Michelle Thivierge joins Hudson Valley as the new campus chaplain and seeks to establish collaboration with both the college and the student body.

Thivierge realized her calling to work in ministry after she studied English in college and developed a sensitivity toward social justice.

“In college, I started taking a lot of classes that focused on social justice issues, equality and rights issues,” Thivierge said. “It was through that experience that I started to see the true message of the gospel, which is social justice and equality. Everybody has enough and nobody has too much — I started to see that in a real concrete way.”

After college, Thivierge worked at a volunteer program that assisted the homeless and mentally and physically disabled in California. After that experience, Thivierge realized her calling.
“There were people who had every reason to say that life sucked and they [had] faith,” Thivierge said. “They were the most hopeful.”

Thivierge continued, “That really inspired me to say that I wanted to study Theology. I wanted to say, ‘How can I be with a person in any walk of life and walk that walk with them?’ I really wanted to do that.”

Since then, Thivierge has worked with America’s youth to help them develop their own ability to pursue social justice in their own micro-environment.
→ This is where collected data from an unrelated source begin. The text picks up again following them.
Simulation summary

| crystal | symmetry | case | theory | remark | result |
|---|---|---|---|---|---|
| CdGeP2 chalcopyrite | - | under biaxial strain of +1% in the (001) plane, other dimensions fixed | PET-OMat-S (machine-learned potential) | - | frequency of the lowest Γ-point optical mode (negative values denote imaginary frequencies) 63.03 cm-1 |
| tetragonal Sc2TiInO | P4/mmm | - | SevenNet-0 (machine-learned potential) | doubtful: it relaxed to a cell whose proportions differ from the given one's by over 8% | frequency of the lowest Γ-point optical mode (negative values denote imaginary frequencies) 88.36 cm-1 |
| Li2TiF6 | P-31m | - | PET-MAD-S 1.6+D3(BJ) (machine-learned potential) | - | frequency of the lowest Γ-point optical mode (negative values denote imaginary frequencies) 177.8 cm-1 |
| trigonal Nb2Os | P-3m1 | - | DFT-PBEsol | - | frequency of the lowest Γ-point optical mode (negative values denote imaginary frequencies) 138.3 cm-1 |
| monoclinic SrMoF6 | C2/m | - | DFT-r2SCAN | doubtful: it relaxed to a cell whose proportions differ from the given one's by over 8% | frequency of the lowest Γ-point optical mode (negative values denote imaginary frequencies) -1255 cm-1 |
| hexagonal YIr3B2 | P6/mmm | - | DFT-HSE06 | - | frequency of the lowest Γ-point optical mode (negative values denote imaginary frequencies) 61.77 cm-1 |
| monoclinic Ti5Al2 | C2/m | 6 GPa | DFT-HSE06 | - | frequency of the lowest Γ-point optical mode (negative values denote imaginary frequencies) 175.5 cm-1 |
| antiperovskite Sr3SnO | Pm-3m | +1.2% biaxial strain in the (001) plane | MACE-MPA-0 (machine-learned potential) | - | frequency of the lowest Γ-point optical mode (negative values denote imaginary frequencies) 71.18 cm-1 |
| Au2Zn | I4/mmm | - | DFT-PBEsol | - | frequency of the lowest Γ-point optical mode (negative values denote imaginary frequencies) 70.03 cm-1 |
| rhombohedral InGeTe2 | R-3m | - | HISS | - | frequency of the lowest Γ-point optical mode (negative values denote imaginary frequencies) -25.74 cm-1 |
| MgCdSSe | P3m1 | -0.5% biaxial strain in the (0001) plane | DFT-PBEsol | - | frequency of the lowest Γ-point optical mode (negative values denote imaginary frequencies) 55.47 cm-1; Tr(κ_L)/3 at 300 K 7.882 W/(m·K); 300 K lattice thermal conductivity (LTC) transverse to the c axis 8.756 W/(m·K); lattice contribution to the c-axis thermal conductivity at 300 K 6.134 W/(m·K); average lattice thermal conductivity of the isotopically pure crystal at 300 K 8.107 W/(m·K) |
| rhombohedral CdZn6S7 | R3m | - | DFT-r2SCAN | - | frequency of the lowest Γ-point optical mode (negative values denote imaginary frequencies) 31.76 cm-1; average high-frequency dielectric constant 5.471; orientationally averaged refractive index in the long-wavelength limit 2.339; refractive index difference n_e − n_o 0.017 |
| cubic NbIrNiAl | F-43m | - | PET-OMat-S (machine-learned potential) | - | frequency of the lowest Γ-point optical mode (negative values denote imaginary frequencies) 39.09 cm-1 |
| hexagonal NaBeSb | P-6m2 | - | DFT (LDA) | - | frequency of the lowest Γ-point optical mode (negative values denote imaginary frequencies) 111.6 cm-1 |
| monoclinic SnPt3Te8 | C2/m | - | rVV10 | - | frequency of the lowest Γ-point optical mode (negative values denote imaginary frequencies) 30.78 cm-1 |
| 2Ha-TaSe2 | - | uniaxial strain ε = +0.8% along [1-100] | rVV10 | - | frequency of the lowest Γ-point optical mode (negative values denote imaginary frequencies) 15.55 cm-1 |
| CsLiSnBr4Cl2 | C2 | -2% biaxial strain in the (001) plane | PET-MAD-S 1.6 (machine-learned potential) | - | frequency of the lowest Γ-point optical mode (negative values denote imaginary frequencies) 29.87 cm-1 |
| NaCa2AsO | P4/mmm | - | DFT-PBEsol | - | frequency of the lowest Γ-point optical mode (negative values denote imaginary frequencies) 101.5 cm-1 |
| monoclinic In4SSe | C2/m | - | DFT-HSE06 | - | frequency of the lowest Γ-point optical mode (negative values denote imaginary frequencies) 37.87 cm-1 |
| tetragonal CaRh4P3 | P4/mmm | - | PET-MAD-S 1.6 (machine-learned potential) | - | frequency of the lowest Γ-point optical mode (negative values denote imaginary frequencies) 91.31 cm-1 |
| tetragonal LaMn2Ga2 | I4/mmm | - | DFT-r2SCAN | not the ground state | frequency of the lowest Γ-point optical mode (negative values denote imaginary frequencies) 108.6 cm-1 |
| cubic Sc6Al2O | Fm-3m | - | DFT-PBEsol | - | frequency of the lowest Γ-point optical mode (negative values denote imaginary frequencies) 106.1 cm-1; electron-phonon coupling strength λ 0.356; average distance an electron travels between collisions at 300 K 3.853 nm |
| Pb5SnS5Se | P3m1 | - | DFT-PBEsol | - | frequency of the lowest Γ-point optical mode (negative values denote imaginary frequencies) 29.75 cm-1 |
| B5PAsSb3 | R3m | -1.5% biaxial strain in the (10-10) plane | DFT-PBEsol | - | frequency of the lowest Γ-point optical mode (negative values denote imaginary frequencies) 69.46 cm-1 |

Calculated properties

Task: estimate the r²SCAN+rVV10 result for Ga2S3 (monolayer, structure type α-In2Se3) (in a form with sixfold metals and the middle anion moved along a lattice vector, on its own relaxed lattice) (remark: not checked against measurements).
Answer: total-energy difference E − E(polar) 80.46 meV per 5-atom cell

Task: estimate the r²SCAN with HSE06 band edges result for a Se(Ge) center in diamond-cubic Ge [Fd-3m] (remark: an unsure finite-size correction; a charge may not be stable; spin-orbit coupling matters here, and is left out; this method missed its lab check).
Answer: transition level ε(+2/+1) measured from the VBM 0.18 eV and transition level ε(+2/+1) measured down from the CBM 0.58 eV
In experiments on Ge (Fd-3m), the defect level above the valence band is 0.22 eV (single crystal, for Se, double donor, singly ionised Se+ level, Fermi level spectroscopy) and the defect level below the conduction band is 268 meV (for Se, double donor, neutral state D0 (0/+), substitutional).

Q: What does transition-state theory on optB88-vdW//r²SCAN+rVV10 give for MoOF4 adsorbed on a full inhibitor layer of acetic acid (bound by AcOH → C2H3O2* + ½ H2; 5.6 per nm²) on bare TiN(100) (1.78 nm² cell, gas at 10 Pa) (remark: not checked against measurements; each molecule is taken to wait as the bound ion; its electronic state is in doubt; the adsorbed precursor is ionized, so this holds only at about one per cell; with estimated vibrations)?
A: The base-10 logarithm of the equilibrium fractional coverage of the intact adsorbate at 400 °C, without reactions is -3.3.

Q: What does RPBE give for tantalum at the coincidence-lattice interface between the (0001) face of Ru and the (001) face of TiN (one solute atom per 1.01 nm², matched at 16:11 surface cells, rotated by 4.3°, TiN strained by 3.1% and -0.2%) (remark: the same calculation in r2SCAN missed its lab check; an idealized interface, with no sites tried inside the TiN)?
A: The Δ(2γ_int) per solute atom in the Rice-Wang model, solute on the Ru fracture surface (negative = embrittling) is 0.17 eV.

Q: What does hybrid DFT (HSE06) give for a Ni(i) center in sapphire (Al2O3) (in its lowest form at each charge) (remark: not checked against measurements)?
A: The Ω_rel for q = +1 with EF at the valence-band maximum is 10.5 Å³ and the relaxation volume at charge +1, Fermi level at the bottom of the conduction band is 18.7 Å³.

Q: What does r²SCAN on HSE06 geometries give for interstitial C next to interstitial N in 4H-SiC [P63mc] (4H polytype, charge 0, spin 1/2, about C1 symmetry, nucleus: Si with 4 C at 1.85 to 1.90 Å, 2.76 Å from the atom with the most spin) (remark: this charge is never the stable one; the isotropic part lacks core polarization)?
A: The isotropic hyperfine interaction with the ²⁹Si nucleus is -119 MHz and the anisotropic ²⁹Si hyperfine constant b (A∥ = a + 2b) is -7.45 MHz.

Task: estimate the ωB97M-V//ωB97X-D3(BJ) result for the gas-phase oxidative addition IrCl3 + HCl → IrHCl4.
Answer: Eckart-barrier tunneling enhancement factor at the highest saddle point at 100 °C 1.5, Eckart-barrier tunneling enhancement factor at the highest saddle point at 200 °C 1.3, Eckart-barrier tunneling enhancement factor at the highest saddle point at 300 °C 1.2 and Eckart-barrier tunneling enhancement factor at the highest saddle point at 400 °C 1.1

Q: What does scalar-relativistic MP2 give for an isolated neutral Si–Bi atom pair (lowest electronic state found, head-on collision, by centre-of-mass energy) (remark: not checked against measurements)?
A: The turning-point distance for a collision energy of 300 eV is 0.843 Å and the turning-point distance for a collision energy of 1000 eV is 0.597 Å.

Q: What does optB88-vdW//rev-vdW-DF2 give for SiFI2_ad → SiFI_ad + I_ad on TiSi2(021) (C49 phase, Si termination, axes b > c > a) (remark: the same calculation in rev-vdW-DF2 missed its lab check; no saddle, as the path falls straight to the products)?
A: The barrier along the proposed path, relative to the adsorbed reactant is 0.12 eV.

Q: What does DFT (r2SCAN) give for Cl substituting for Te at the (111) coherent twin boundary in CdTe [F-43m] (a rotation twin, charge +1)?
A: The QTAIM charge of Cl in the site adjacent to the fault plane is -0.69 e, the shortest interatomic distance from Cl at the site adjacent to the fault plane (closest site) is 2.905 Å, the net atomic charge of Cl from Bader analysis, far from the fault is -0.69 e and the shortest interatomic distance to Cl at a site far from the fault is 2.907 Å.

Q: What does ωB97X-D3(BJ) give for gaseous ScCl2I⁺ (doublet, cation of: dichloroiodoscandium)?
A: The harmonic vibrational frequency of mode 1 of 6 (ascending order) is 45 cm^-1, the harmonic vibrational frequency of mode 2 of 6 (ascending order) is 75 cm^-1, the harmonic vibrational frequency of mode 3 of 6 (ascending order) is 79 cm^-1, the harmonic vibrational frequency of mode 4 of 6 (ascending order) is 234 cm^-1, the harmonic vibrational frequency of mode 5 of 6 (ascending order) is 437 cm^-1 and the harmonic vibrational frequency of mode 6 of 6 (ascending order) is 527 cm^-1.

Q: What does r²SCAN+rVV10 on rescaled r²SCAN geometries give for B bound to the Al vacancy in RuAl [Pm-3m] (B next to 8 Ru and 6 Al) (remark: not checked against measurements; the lone vacancy reconstructs, with one Ru atom moved from its own site to a site of Al)?
A: The ZPE-uncorrected E_bind(B_i–vacancy) with attraction taken as positive is 2.67 eV and the Eb(B–vacancy) for interstitial B (positive = bound, incl. r²SCAN ZPE) is 2.77 eV.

“I’ve been working with youth and young adults to give them that same experience that I had,” Thivierge said. “How do you incorporate, whatever your faith is — even if you don’t have a faith — how do you incorporate the lense in which you look through the world into the bigger picture?”
Thivierge continued her thought.

“It’s a part of all of us, and we can’t compartmentalize it,” Thivierge said. “I think it runs through everything that we do. That is why I wanted to do [ministry].”

Thivierge joins Hudson Valley after previously serving as campus minister at both Siena and Maria Colleges. After spending 10 months looking for a position, Thivierge discovered Hudson Valley’s online posting.

“I am really happy to be here; the minute I walked down the Hudson Valley campus, I said, ‘Wow, for a commuter school it has such a communal feeling, as if everyone is living here,’” Thivierge said. “It has a very welcoming vibe, and I really liked that the moment I walked on to campus.”
Thivierge’s agenda includes a goal to help link community engagement with learning done in the classroom.

“I really believe, and this is my 13th year of doing this work, that collaboration across departments is really important,” Thivierge said.

“I would love to branch out into some of the academic departments and see what we might be able to work on together, whether it’s a speaker series, a documentary or a movie with an important message on social justice,” Thivierge said. “So, that way, it rounds out the academic experience.”

This fall, the campus ministry at Hudson Valley is hosting a variety of events and activities open to students.

“On Thursdays, I’m doing weekly meditation with the Wellness center,” Thivierge said. “I have lots of programming opportunities for students. We [also] have a fall retreat coming up Sept. 29 through Oct. 1.”

The retreat will host students from Hudson Valley, Russell Sage, SUNY Albany, SUNY Oneonta and Union College.

“It’s a nice chance to meet students from other college campuses, and it’s off campus, obviously,” Thivierge said. “[Specifically,] it’s in the mountains of Greenwich, N.Y.”
Thivierge encourages students to reach out and engage with the campus ministry at Hudson Valley. A student’s relationship with spirituality and religion should not keep them from visiting the campus ministry.

“When people see me, or they see the word chaplain, or they see campus ministry, if it’s not something they’re initially comfortable with, they don’t know how to engage,” Thivierge said. “It can make people say, ‘Oh I don’t know if I would fit in there or if that’s for me.’”

“So, I think it’s really important to be out on campus and do a variety of things so people get a sense of understanding,” said Thivierge. “The lense in which we look through things and how we connect all of the dots in our worlds is important. I think as a minister and a campus chaplain, I can help facilitate that sort of work.”